For more on creating a brand for your business, check out these resources:
Worthwhile expense #3: Social media management
Social media is written off as unnecessary by many new business owners simply because they don’t know how to use it. However, with your brand and market research as support, social media becomes much less nebulous.
Investing in a social media management platform like Hootsuite or Buffer is necessary to help execute a targeted posting strategy that regularly engages your customers.
Why it’s worth the money:
You can engage your audience
Consumers are the heart of your brand and your business, and social media is today’s method of building an audience around your product or service.
Find out what networks your target market uses most. Maybe your best bet is LinkedIn and email, or perhaps your business would be better suited to post on Instagram and Pinterest. Building your audience early means you’ll be speaking to an active list of followers that want to hear what you have to say and will spread your message for you.
It helps you build authority
With an audience, you can build authority. Constant learning and sharing with your audience on social media means that over time you’ll become an authority on that topic. When potential customers come looking for your product, they’ll contact you first because you’re a known expert.
It is beneficial to start building authority as soon as possible when starting a new business venture, because with enough authority, your target customers will seek you out—rather than the other way around.

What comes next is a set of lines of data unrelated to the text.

O 10.487 0.879 -1.271
O 6.026 3.486 -1.269
O 9.009 3.472 -1.3
O 7.503 6.048 -1.269
O 6.018 8.676 -1.25
O 3.003 3.453 -1.249
O 4.542 6.049 -1.219
Nb 3.003 0.004 -1.127
Nb 6.066 0.031 0.018
Nb 9.009 0.014 0.023
Nb 11.951 0.031 0.018
Nb 4.557 2.642 0.018
Nb 7.528 2.614 -0.002
Nb 10.489 2.614 -0.002
Nb 6.013 5.2 0.022
Nb 9.009 5.183 -0.002
Nb 7.499 7.742 0.018
O 7.534 0.866 1.291
O 10.483 0.866 1.291
O 3.003 3.439 1.312
O 6.017 3.498 1.289
O 9.009 3.472 1.306
O 4.497 6.075 1.315
O 7.488 6.051 1.29
O 6.033 8.686 1.314
O 4.737 1.006 1.45
K 7.392 2.538 3.135
K 5.933 5.247 3.234
K 4.493 2.649 3.36

One interstitial Nb atom (K16Nb17O32, charge +4, atomic moments summing to 1 μB), loosely relaxed in r2SCAN:
65
Lattice="6.0056 -3.4673 -6.503 0 6.9346 -6.503 6.0056 3.4673 6.503" pbc="T T T"
K 5.97 3.441 -9.723
O 9.008 5.201 -7.882
O 5.949 0.044 -7.843
O 4.494 2.594 -7.798
O 7.476 2.58 -7.796
O 3.003 5.13 -7.831
O 5.969 5.174 -7.8
Nb 7.403 -0.841 -6.594
Nb 7.491 4.336 -6.551
Nb 3.001 6.836 -6.588
Nb 5.974 1.742 -6.532
Nb 9.009 1.783 -6.538
Nb 4.499 4.302 -6.533
O 6.003 -0.014 -5.263
O 4.496 2.597 -5.253
O 7.507 2.624 -5.272
O 3.001 5.205 -5.27
O 6.015 5.195 -5.268
O 9.008 5.197 -5.299
K 4.451 -0.893 -3.279
K 5.997 1.79 -3.279
K 1.473 4.299 -3.268
K 4.533 4.299 -3.268
K 7.535 4.355 -3.27
K 10.483 4.356 -3.27
K 9.009 6.896 -3.266
K 3.003 1.727 -3.249
K 9.009 1.803 -3.203
K 6.045 6.906 -3.218
K 7.255 -0.721 -3.02
K 3.003 6.677 -3.029
O 1.481 0.844 -1.314
O 4.524 0.844 -1.313
O 7.514 0.904 -1.297
O 10.503 0.904 -1.297
O 3.002 3.461 -1.288
O 6.063 3.511 -1.34
O 9.008 3.481 -1.299
O 4.536 6.047 -1.293
O 7.517 6.061 -1.295
O 6.041 8.641 -1.297
Nb 4.605 2.627 -0.093
Nb 6.057 -0.023 -0.044
Nb 9.009 0.003 -0.045
Nb 11.96 -0.023 -0.044
Nb 7.532 2.611 -0.029
Nb 10.484 2.611 -0.029
Nb 6.035 5.208 -0.029
Nb 9.007 5.193 -0.023
Nb 4.519 7.804 -0.048
Nb 7.511 7.77 -0.03
O 7.521 0.848 1.239
O 10.496 0.848 1.239
O 6.005 3.453 1.24
O 4.503 6.09 1.232
O 5.996 8.664 1.236
O 4.657 0.749 1.269
O 1.352 0.76 1.266
O 9.008 3.467 1.259
O 2.993 3.701 1.315
O 7.513 6.064 1.252
Nb 3.009 1.774 1.793
K 7.56 2.574 3.223
K 6.014 5.257 3.224
K 4.756 2.746 3.487

One interstitial Nb atom (K16Nb17O32, charge -2, atomic moments summing to 0.9 μB), loosely relaxed in r2SCAN:
65
Lattice="6.0056 -3.4673 -6.503 0 6.9346 -6.503 6.0056 3.4673 6.503" pbc="T T T"
K 5.929 3.461 -9.639
O 5.726 0.171 -7.946
O 4.464 2.615 -7.786
O 7.5 2.632 -7.781
O 3.019 5.095 -7.845
O 9.004 5.203 -7.774
O 5.947 5.194 -7.735
Nb 3 1.733 -6.479
Nb 5.981 1.759 -6.53
Nb 4.5 4.303 -6.484
Nb 7.5 4.329 -6.479
Nb 0.027 6.896 -6.462
Nb 9.012 6.943 -6.48
Nb 2.975 6.822 -6.431
Nb 5.975 6.952 -6.443
O 5.992 0.009 -5.316
O 4.504 2.587 -5.173
O 7.511 2.59 -5.188
O 3.049 5.077 -5.196
O 6.01 5.2 -5.17
O 8.997 5.209 -5.213
O 1.492 7.096 -4.934
K 10.414 4.389 -3.295
K 4.498 -0.857 -3.238
K 3.011 1.728 -3.182
K 5.994 1.731 -3.233
K 4.561 4.328 -3.223
K 7.523 4.345 -3.23
K 1.477 4.395 -3.242
K 6.03 6.92 -3.189
K 9.003 6.915 -3.231
K 8.976 1.795 -3.14
K 3.087 6.824 -3.066
K 7.353 -0.782 -2.869
O 1.509 0.719 -1.367
O 3.135 3.531 -1.362
O 4.523 0.853 -1.251
O 10.481 0.856 -1.281
O 6.107 3.506 -1.343
O 8.98 3.493 -1.284
O 4.558 6.054 -1.273
O 7.532 6.053 -1.314
O 6.045 8.628 -1.273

For more on social media marketing, check out these resources:
- How to Choose Which Social Media Platforms Are Right for Your Business
- How to Calculate Social Media Marketing ROI for Your Small Business
- Social Media Response Flow Chart for Small Businesses
Worthwhile expense #4: Company culture
Finally, businesses may wish to save startup money by skimping on building culture. Think of culture as your company’s personality, as seen from those on the inside.
Everything from employee perks to how you work makes up your company culture. Even if you are an office of only one or two, culture still exists and permeates what you do. Building culture is essential in the startup phase of any business because it builds the foundation of your company from the ground up.
Why it’s worth the money:
Employee happiness is vital
A Columbia study showed that the likelihood of an employee leaving an organization with strong culture was only around 14 percent. Loyal, engaged employees are just as valuable to your organization as loyal and engaged customers. These happy workers will give more, and bring in additional happy workers.
So, don’t skimp on coffee. Offering free coffee (good quality, that is!) or a surprise lunch on Friday can boost happiness and engagement levels, strengthening culture and your business simultaneously.
Productivity equals profit
A strong company culture leads to a strong team. Happy, productive employees are more likely to bring up new, innovative ideas for how to do things, helping to create solutions that might not be found in more oppressive workplaces. What’s more, happy employees are more likely to sing the praises of your product or service with free word-of-mouth marketing.
Building a friendly, inclusive culture from day one will set your business on the path to success.
For more on company culture, check out these resources:
- What Defines Your Company Culture?
- Why Culture Is Crucial to Success, and How to Create Your Unique Corporate Culture
- The ROI of High Employee Morale
While it may be tempting to save money on market research, branding, social media, and company culture when starting your business, investing in these areas will pay off many times over with happy employees, happy customers, and a thriving business.